A crowd like this is like a flood of water pouring downhill. They came into the dark main street and it was quite brisk for a time with their presence. Then they melted away into the totality of the stream, as rivers do into the sea, and things were as they had been before.

If there were any restaurants other than the “Kafe” Monico, I did not find them. For entertainment I suppose those who are not religiously minded do as they do in Fall River and elsewhere—walk up and down past the bright shop windows or sit and drink in the public houses, which are unquestionably far more cheerful by night than by day.

The vast majority who live here must fall back for diversion on other things, their work, their church, their family duties, or their vices. I am satisfied that under such conditions sex plays a far more vital part in cities of this description than almost anywhere else. For, although the streets be dull and the duties of life commonplace, sex and the mysteries of temperament weave their spells quite as effectively here as elsewhere, if not more so. In fact, denied the more varied outlets of a more interesting world, humanity falls back almost exclusively on sex. Women and men, or rather boys and girls (for most of the grown women and men had a drudgy, disillusioned, wearied look), went by each other glancing and smiling. They were alert to be entertained by each other, and while I saw little that I would call beauty in the women, or charm and smartness in the men, nevertheless I could understand how the standards of New York and Paris might not necessarily prevail here. Clothes may not fit, fashion may find no suggestion of its dictates, but after all, underneath, the lure of temperament and of beauty is the same. And so these same murky streets may burn with a rich passional life of their own. I left Oldham finally in the dark and in a driving rain, but not without a sense of the sturdy vigor of the place, keen if drab.


CHAPTER XIX
CANTERBURY

It was not so long after this that I journeyed southward. My plan was to leave London two days ahead of Barfleur, visit Canterbury and Dover, and meet with him there to travel to Paris together, and the Riviera. From the Riviera I was to go on to Rome and he was to return to England.
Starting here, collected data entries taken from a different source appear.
Compound & Symmetry & Case & lab value & Functional & V/N [A^3/atom] \\
\hline
InAlAsSb & Pmm2 & -0.75% biaxial strain in the (100) plane & - & SevenNet-0+D3(BJ) (machine-learned potential) & 28.4 \\
Zr2HfSiO8 & Cmm2 & - & - & MACE-MPA-0 (machine-learned potential) & 11.7 \\
Sn2Si2Ge3C & Fmm2 & - & - & PBE & 21.8 \\
In5GaN6 (indium gallium nitride) & P31m & +2% uniaxial strain parallel to [1-100] & - & PET-OMAD-S (machine-learned potential) & 14.9 \\
orthorhombic Mo2C & - & P = 5 GPa & - & CHGNet 0.3.0 (machine-learned potential) & 12.4 \\
Mg6ZnO7 & R-3m & -0.75% biaxial strain in the (10-10) plane & - & PBEsol & 9.3 \\
BaPbZr2O6 (barium lead zirconium oxide) & P4/mmm & - & - & LDA+U & 14.2 \\
Ta2W3N5 (tantalum tungsten nitride) & P-6m2 & - & - & PET-OMat-S (machine-learned potential) & 10.6 \\
Ge3SSeTe & P3m1 & -2.25% (11-20) biaxial strain & - & LDA & 21.3 \\
HfTaN2 & P-6m2 & - & - & PBEsol & 10.9 \\
SnSi2 (tin silicide) & P3m1 & - & - & MACE-MPA-0 (machine-learned potential) & 25.1 \\
SnGeSi & Imma & - & - & PBEsol & 25.4 \\
WMoSSe3 & P3m1 & -1.5% (0001) biaxial strain & - & PBE+D3(BJ) & 18.7 \\
Li4Mg2SiSn & Cmm2 & -1% uniaxial strain parallel to [001] & - & MACE-MPA-0 (machine-learned potential) & 17.6 \\
Fe-Pt-Ni compound FePtNi2 & P-6m2 & - & - & PBE & 12.6 \\
Zn2SSe & P-4m2 & - & - & r²SCAN & 21.1 \\
CaCu5-type LaCo5 & P6/mmm & - & volume 14.96 Å³/atom (diffraction) & PBE & 14.5 \\
InGaP2 & P3m1 & - & - & GFN1-xTB (tight binding) & 24.1 \\
ZrPtS2Se2 & P-3m1 & - & - & rev-vdW-DF2 & 22.2 \\
Au-Cu-Sn compound AuCuSn8 & C222 & - & - & PBE & 25.5 \\
La-Mn-Zn compound LaMnZn2 & P4/mmm & - & - & SevenNet-l3i5 (machine-learned potential) & 19.2 \\
V3Se4 & C2/m & - & volume 18.24 Å³/atom (diffraction) & PET-OMat-S (machine-learned potential) & 18.0 \\
TlInAsBr & Fmmm & -1% (100) biaxial strain & - & PET-OMat-S (machine-learned potential) & 30.4 \\
CaRuO3 & I4/mcm & - & CaRuO3 (Pnma): volume 11.29 Å³/atom (diffraction) & MACE-MPA-0 (machine-learned potential) & 11.8 \\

Among other pleasant social duties I paid a farewell visit to Sir Scorp, who shall appear often hereafter in these pages. During the Christmas holidays at Barfleur’s I had become well acquainted with this Irish knight and famed connoisseur of art, and while in London I had seen much of him. Here in his lovely mansion in Cheyne Walk I found him surrounded by what one might really call the grandeur of his pictures. His house contained distinguished examples of Rembrandt, Frans Hals, Van Dyck, Paul Potter, Velasquez, Mancini and others, and as I contemplated him on this occasion he looked not unlike one of the lymphatic cavaliers of Van Dyck’s canvases. A pale gentleman, this—very remote in his spirit, very far removed from the common run of life, concerned only with the ultimately artistic, and wishing to be free of everything save the leisure to attend to this. He was not going to leave London, he thought, at this time, except possibly for a short visit to Paris. He was greatly concerned with the problem of finding a dilapidated “cahstle” which he could restore, live in, fill with his pictures and eventually sell, or dedicate to his beloved England as a memorial of himself. It must be a perfect example of Tudor architecture—that he invariably repeated. I gained the impression that he might fill it with interesting examples of some given school or artist and leave it as a public monument.